SY: You remember that?

PM: Yes.

SY: At the time that the kids were born --

PM: Yes, the first one, and it was a boy, but we decided to go back and tell Daddy that, "Oh, it's just another girl," so he says okay and he kept on playing mahjong. We decided after a few hours we would tell him, and he jumped up, he was so happy 'cause this was the first boy after five girls. So he named him Victor because Victor with a Y for Yamato means "victory." [Laughs] And the Japanese name is Katsuji, which means to win, so he was very happy.

SY: He was very happy. And you remember him saying that, exactly why he named Victor that?

PM: And then after that we had another sister. Phyllis was born. So I was pretty busy washing diapers in the washroom, and I always asked the mess hall to save the grapefruit skins for us so that we could use it as kind of a Clorox, purifier to make it more clean, more white. And they had scrub boards there, so we did that.

SY: Wow.

PM: Then I could go out and play after that was over.
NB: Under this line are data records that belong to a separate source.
Machine-learning estimates (not calculations):

Calculations on a film of Ce(001) on NbSi2(0001) (C40 type) with ML-r²SCAN+rVV10 (remark: this method failed a lab check) yield an interfacial work of separation of 3.20 J m-2.

Calculations on a film of Tl(0001) on CaWO4(001) (scheelite type) with ML-r²SCAN+rVV10 (remark: this method failed a lab check) yield an interfacial work of separation of 0.33 J m-2.

Calculations on a film of Al3Sc(111) on Sr-terminated SrHfO3(010) (orthorhombic perovskite type) with ML-r²SCAN+rVV10 (remark: this method failed a lab check) yield an interfacial work of separation of 1.03 J m-2.

Calculations on a film of TiN(001) on Li2O(110) (antifluorite type) with ML-r²SCAN+rVV10 (remark: this method failed a lab check) yield an interfacial work of separation of 1.05 J m-2.

Calculations on a film of Cu(111) on Ca-terminated CaSnO3(010) (orthorhombic perovskite type) with ML-r²SCAN+rVV10 (remark: this method failed a lab check) yield an interfacial work of separation of 0.94 J m-2.

With ML-r²SCAN+rVV10, we obtain for a film of Cr(110) on Y2SiO5(001) (X2 oxyorthosilicate type) (remark: this method failed a lab check) an interfacial work of separation of 1.42 J m-2.

Calculations on AgMg(110) on Ga2O3(010) (β-gallia structure) with ML-r²SCAN+rVV10 (remark: this method failed a lab check) yield an interfacial work of separation of 2.05 J m-2.

Calculations on a film of Na(110) on Y2SiO5(001) (X2 oxyorthosilicate type) with ML-r²SCAN+rVV10 (remark: this method failed a lab check) yield an interfacial work of separation of 0.71 J m-2.

With ML-r²SCAN+rVV10, we obtain for a film of Cr(110) on NaTaO3(010) (orthorhombic perovskite type) (remark: this method failed a lab check) an interfacial work of separation of 0.90 J m-2.

Calculations on a film of NiAl(110) on KMgF3(110) (cubic perovskite type) with ML-r²SCAN+rVV10 (remark: this method failed a lab check) yield an interfacial work of separation of 0.61 J m-2.

With ML-r²SCAN+rVV10, we obtain for a film of Au(001) on HfSi2(111) (C49 type) (remark: this method failed a lab check) an interfacial work of separation of 2.52 J m-2.

Calculations on Fe(110) on NbC(001) (rock salt structure) with ML-r²SCAN+rVV10 (remark: this method failed a lab check) yield an interfacial work of separation of 3.33 J m-2.

With ML-r²SCAN+rVV10, we obtain for a film of In(101) on Ta2Si(112) (CuAl2 type) (remark: this method failed a lab check) an interfacial work of separation of 2.37 J m-2.

Calculations on a film of Ir(111) on MgF2(110) (rutile type) with ML-r²SCAN+rVV10 (remark: this method failed a lab check) yield an interfacial work of separation of 0.57 J m-2.

With ML-r²SCAN+rVV10, we obtain for a film of Co(0001) on SrVO3(110) (cubic perovskite type) (remark: this method failed a lab check) an interfacial work of separation of 1.48 J m-2.

Calculations on NiAl(110) on TiSi2(010) (C49 structure) with ML-r²SCAN+rVV10 (remark: this method failed a lab check) yield an interfacial work of separation of 2.85 J m-2.

Calculations on a film of TiN(001) on ZrC(110) (rock salt type) with ML-r²SCAN+rVV10 (remark: this method failed a lab check) yield an interfacial work of separation of 2.77 J m-2.

With ML-r²SCAN+rVV10, we obtain for a film of Bi(0001) on CaO(001) (rock salt type) (remark: this method failed a lab check) an interfacial work of separation of 0.33 J m-2.

With ML-r²SCAN+rVV10, we obtain for a film of CuAu(101) on La2SiO5(100) (X1 oxyorthosilicate type) (remark: this method failed a lab check) an interfacial work of separation of 0.89 J m-2.

With ML-r²SCAN+rVV10, we obtain for a film of Nb(110) on RuB2(210) (ruthenium diboride type) (remark: this method failed a lab check) an interfacial work of separation of 4.57 J m-2.

With ML-r²SCAN+rVV10, we obtain for a film of Mg(0001) on Ta2B(101) (CuAl2 type) (remark: this method failed a lab check) an interfacial work of separation of 2.69 J m-2.

Calculations on Sb(0001) on Co-ended CoSi(111) (FeSi structure) with ML-r²SCAN+rVV10 (remark: this method failed a lab check) yield an interfacial work of separation of 1.35 J m-2.

Calculations on a film of W(110) on Ti5Si3(10−10) (Mn5Si3 type) with ML-r²SCAN+rVV10 (remark: this method failed a lab check) yield an interfacial work of separation of 4.90 J m-2.

Calculations on a film of Ag(111) on ScN(001) (rock salt type) with ML-r²SCAN+rVV10 (remark: this method failed a lab check) yield an interfacial work of separation of 1.06 J m-2.

Calculations on a film of Pt(111) on Ta2Si(112) (CuAl2 type) with ML-r²SCAN+rVV10 (remark: this method failed a lab check) yield an interfacial work of separation of 5.19 J m-2.

With ML-r²SCAN+rVV10, we obtain for a film of Zn(0001) on Mo-terminated Mo3Si(110) (A15 type) (remark: this method failed a lab check) an interfacial work of separation of 3.24 J m-2.

Calculations on a film of TiN(001) on NaCl(001) (rock salt type) with ML-r²SCAN+rVV10 (remark: this method failed a lab check) yield an interfacial work of separation of 0.30 J m-2.

Calculations on a film of Fe(110) on NbB(010) (CrB type) with ML-r²SCAN+rVV10 (remark: this method failed a lab check) yield an interfacial work of separation of 4.49 J m-2.

Calculations on a film of Pt3Sn(111) on BeO(11−20) (wurtzite type) with ML-r²SCAN+rVV10 (remark: this method failed a lab check) yield an interfacial work of separation of 0.63 J m-2.

Calculations on Ru(0001) on WSi-ended W5Si3(110) (W5Si3 structure) with ML-r²SCAN+rVV10 (remark: this method failed a lab check) yield an interfacial work of separation of 5.33 J m-2.

With ML-r²SCAN+rVV10, we obtain for a film of Al(001) on Sn-terminated CaSnO3(010) (orthorhombic perovskite type) (remark: this method failed a lab check) an interfacial work of separation of 2.40 J m-2.

With ML-r²SCAN+rVV10, we obtain for a film of CuAu(101) on ZrO2(101) (tetragonal zirconia structure) (remark: this method failed a lab check) an interfacial work of separation of 0.83 J m-2.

SY: Oh my gosh. And then, and Mom at the time was nursing them then?

PM: Yes, yes. She always nursed them.

SY: And were you the one who had to take most of the responsibility as the oldest daughter?

PM: Probably, yeah. And then Dad was working during the day. I think he was earning twelve dollars a month, because the highest paid was about eighteen dollars, the doctors and all of that.
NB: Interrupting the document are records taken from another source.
Output of a DFT surrogate for real and hypothetical materials

Calculations on the KTaₓSb₁₋ₓO₃ (x = 0.5)/SrHfₓGe₁₋ₓO₃ (x = 0.25) heterojunction on a (001) SrTiO₃ substrate with an ML model of a dielectric-dependent hybrid with spin–orbit coupling (remark: this method failed a lab check) yield a conduction band offset of the second layer with respect to the first layer of -0.20 eV.
With an ML model of a dielectric-dependent hybrid with spin–orbit coupling, we obtain for the AgTaO₃/BaZrₓTi₁₋ₓO₃ (x = 0.75) heterojunction on a (001) Ba₀.₅Pb₀.₅TiO₃ substrate (remark: this method failed a lab check) a conduction band offset of the second layer with respect to the first layer of 0.35 eV.
Calculations on the β-Al₀.₅In₀.₂₅Ga₁.₂₅O₃/β-(AlₓGa₁₋ₓ)₂O₃ (x = 0.75) heterojunction on a (−201) β-Al₀.₂₅In₀.₂₅Ga₁.₅O₃ substrate with an ML model of a dielectric-dependent hybrid with spin–orbit coupling (remark: this method failed a lab check) yield a conduction band offset of the second layer with respect to the first layer of 0.85 eV.
Calculations on the β-Al₀.₅In₀.₂₅Ga₁.₂₅O₃/β-Al₁.₅In₀.₂₅Ga₀.₂₅O₃ heterojunction on a (010) β-Al₀.₅Ga₁.₅O₃ substrate with an ML model of a dielectric-dependent hybrid with spin–orbit coupling (remark: this method failed a lab check) yield a conduction band offset of the second layer with respect to the first layer of 0.76 eV.
Calculations on the AgTaO₃/PbZrₓTi₁₋ₓO₃ (x = 0.25) heterojunction on a (001) KNbO₃ substrate with an ML model of a dielectric-dependent hybrid with spin–orbit coupling (remark: this method failed a lab check) yield a conduction band offset of the second layer with respect to the first layer of -0.35 eV.
Calculations on the SrZrₓSn₁₋ₓO₃ (x = 0.5)/KTaO₃ heterojunction on a (001) LaLuO₃ substrate with an ML model of a dielectric-dependent hybrid with spin–orbit coupling (remark: this method failed a lab check) yield a conduction band offset of the second layer with respect to the first layer of -2.39 eV.
Calculations on the CaₓPb₁₋ₓZrO₃ (x = 0.5)/SrHfO₃ heterojunction on a (001) SrTiO₃ substrate with an ML model of a dielectric-dependent hybrid with spin–orbit coupling (remark: this method failed a lab check) yield a conduction band offset of the second layer with respect to the first layer of 0.45 eV.
With an ML model of a dielectric-dependent hybrid with spin–orbit coupling, we obtain for SrZrO3/Sr0.5Pb0.5HfO3 on K0.5Na0.5Ta0.5Nb0.5O3(001) (remark: this method failed a lab check) a conduction band offset of the second layer with respect to the first layer of -0.78 eV.
With an ML model of a dielectric-dependent hybrid with spin–orbit coupling, we obtain for the BiGaO₃/KₓNa₁₋ₓNbO₃ (x = 0.5) heterojunction on a (001) SrTiO₃ substrate (remark: this method failed a lab check) a conduction band offset of the second layer with respect to the first layer of -0.87 eV.
Calculations on the LaAl0.25Sc0.75O3–BiAl0.25Sc0.75O3 heterointerface, coherently strained to (001)-oriented Ba0.5Sr0.5TiO3 with an ML model of a dielectric-dependent hybrid with spin–orbit coupling (remark: this method failed a lab check) yield a conduction band offset of the second layer with respect to the first layer of -1.95 eV.
Calculations on the β-(AlₓGa₁₋ₓ)₂O₃ (x = 0.625)/β-Al₀.₂₅In₀.₅Ga₁.₂₅O₃ heterojunction on a (−201) β-Ga₂O₃ substrate with an ML model of a dielectric-dependent hybrid with spin–orbit coupling (remark: this method failed a lab check) yield a conduction band offset of the second layer with respect to the first layer of -1.10 eV.
With an ML model of a dielectric-dependent hybrid with spin–orbit coupling, we obtain for the β-Al₁.₂₅In₀.₂₅Ga₀.₅O₃/β-(AlₓGa₁₋ₓ)₂O₃ (x = 0.75) heterojunction on a (001) β-Al₁.₂₅Ga₀.₇₅O₃ substrate (remark: this method failed a lab check) a conduction band offset of the second layer with respect to the first layer of 0.76 eV.
With an ML model of a dielectric-dependent hybrid with spin–orbit coupling, we obtain for the LaₓBi₁₋ₓLuO₃ (x = 0.5)/PbTiO₃ heterojunction on a (001) NaNbO₃ substrate (remark: this method failed a lab check) a conduction band offset of the second layer with respect to the first layer of -1.38 eV.
Calculations on β-Al0.75In0.25GaO3/β-Al1.25In0.5Ga0.25O3 on β-Al1.25Ga0.75O3(010) with an ML model of a dielectric-dependent hybrid with spin–orbit coupling (remark: this method failed a lab check) yield a conduction band offset of the second layer with respect to the first layer of -0.18 eV.
With an ML model of a dielectric-dependent hybrid with spin–orbit coupling, we obtain for the β-(AlₓGa₁₋ₓ)₂O₃ (x = 0.625)/β-Al₀.₂₅In₀.₂₅Ga₁.₅O₃ heterojunction on a (001) β-Ga₂O₃ substrate (remark: this method failed a lab check) a conduction band offset of the second layer with respect to the first layer of -1.09 eV.
With an ML model of a dielectric-dependent hybrid with spin–orbit coupling, we obtain for the YₓBi₁₋ₓGaO₃ (x = 0.5)/SrSnO₃ heterojunction on a (001) Ba₀.₅Pb₀.₅TiO₃ substrate (remark: this method failed a lab check) a conduction band offset of the second layer with respect to the first layer of -1.30 eV.
With an ML model of a dielectric-dependent hybrid with spin–orbit coupling, we obtain for the YInO₃/YLuO₃ heterojunction on a (001) BiAl₀.₇₅Sc₀.₂₅O₃ substrate (remark: this method failed a lab check) a conduction band offset of the second layer with respect to the first layer of 1.76 eV.
Calculations on the LaₓBi₁₋ₓScO₃ (x = 0.5)/SrZrₓHf₁₋ₓO₃ (x = 0.75) heterojunction on a (001) Ca₀.₅Pb₀.₅HfO₃ substrate with an ML model of a dielectric-dependent hybrid with spin–orbit coupling (remark: this method failed a lab check) yield a conduction band offset of the second layer with respect to the first layer of 0.96 eV.
Calculations on the BaₓPb₁₋ₓSnO₃ (x = 0.5)/KTaₓNb₁₋ₓO₃ (x = 0.25) heterojunction on a (001) PbHf₀.₇₅Ti₀.₂₅O₃ substrate with an ML model of a dielectric-dependent hybrid with spin–orbit coupling (remark: this method failed a lab check) yield a conduction band offset of the second layer with respect to the first layer of -0.14 eV.
With an ML model of a dielectric-dependent hybrid with spin–orbit coupling, we obtain for SrZrO3/LaAl0.5In0.5O3 on Ba0.5Pb0.5SnO3(001) (remark: this method failed a lab check) a conduction band offset of the second layer with respect to the first layer of 0.53 eV.
With an ML model of a dielectric-dependent hybrid with spin–orbit coupling, we obtain for the SrHfO₃/KNbO₃ heterojunction on a (001) BaZrO₃ substrate (remark: this method failed a lab check) a conduction band offset of the second layer with respect to the first layer of -3.01 eV.
Calculations on the KₓAg₁₋ₓSbO₃ (x = 0.5)/KTaₓNb₁₋ₓO₃ (x = 0.25) heterojunction on a (001) LSAT substrate with an ML model of a dielectric-dependent hybrid with spin–orbit coupling (remark: this method failed a lab check) yield a conduction band offset of the second layer with respect to the first layer of 1.34 eV.
Calculations on β-Al0.75In0.5Ga0.75O3/β-Ga2O3 on β-Al0.5In0.25Ga1.25O3(001) with an ML model of a dielectric-dependent hybrid with spin–orbit coupling (remark: this method failed a lab check) yield a conduction band offset of the second layer with respect to the first layer of -0.09 eV.
With an ML model of a dielectric-dependent hybrid with spin–orbit coupling, we obtain for the PbZrO₃/NaTaₓSb₁₋ₓO₃ (x = 0.5) heterojunction on a (001) PrScO₃ substrate (remark: this method failed a lab check) a conduction band offset of the second layer with respect to the first layer of 0.01 eV.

SY: I think it was sixteen. That's what I've read.

PM: It was sixteen.

SY: I'm not sure.

PM: Yeah, it might've been.

SY: And he was working doing what?

PM: Probably some office work somewhere.

SY: So he kept busy. He, did he complain about camp?

PM: No.

SY: Never complained, huh?

PM: No, that I, not that I -- we were so busy. We were going to school, we were going to church, I was playing the piano at the church and also helping in the office for Reverend Kota, the minister there, so we all kept busy doing one thing or another.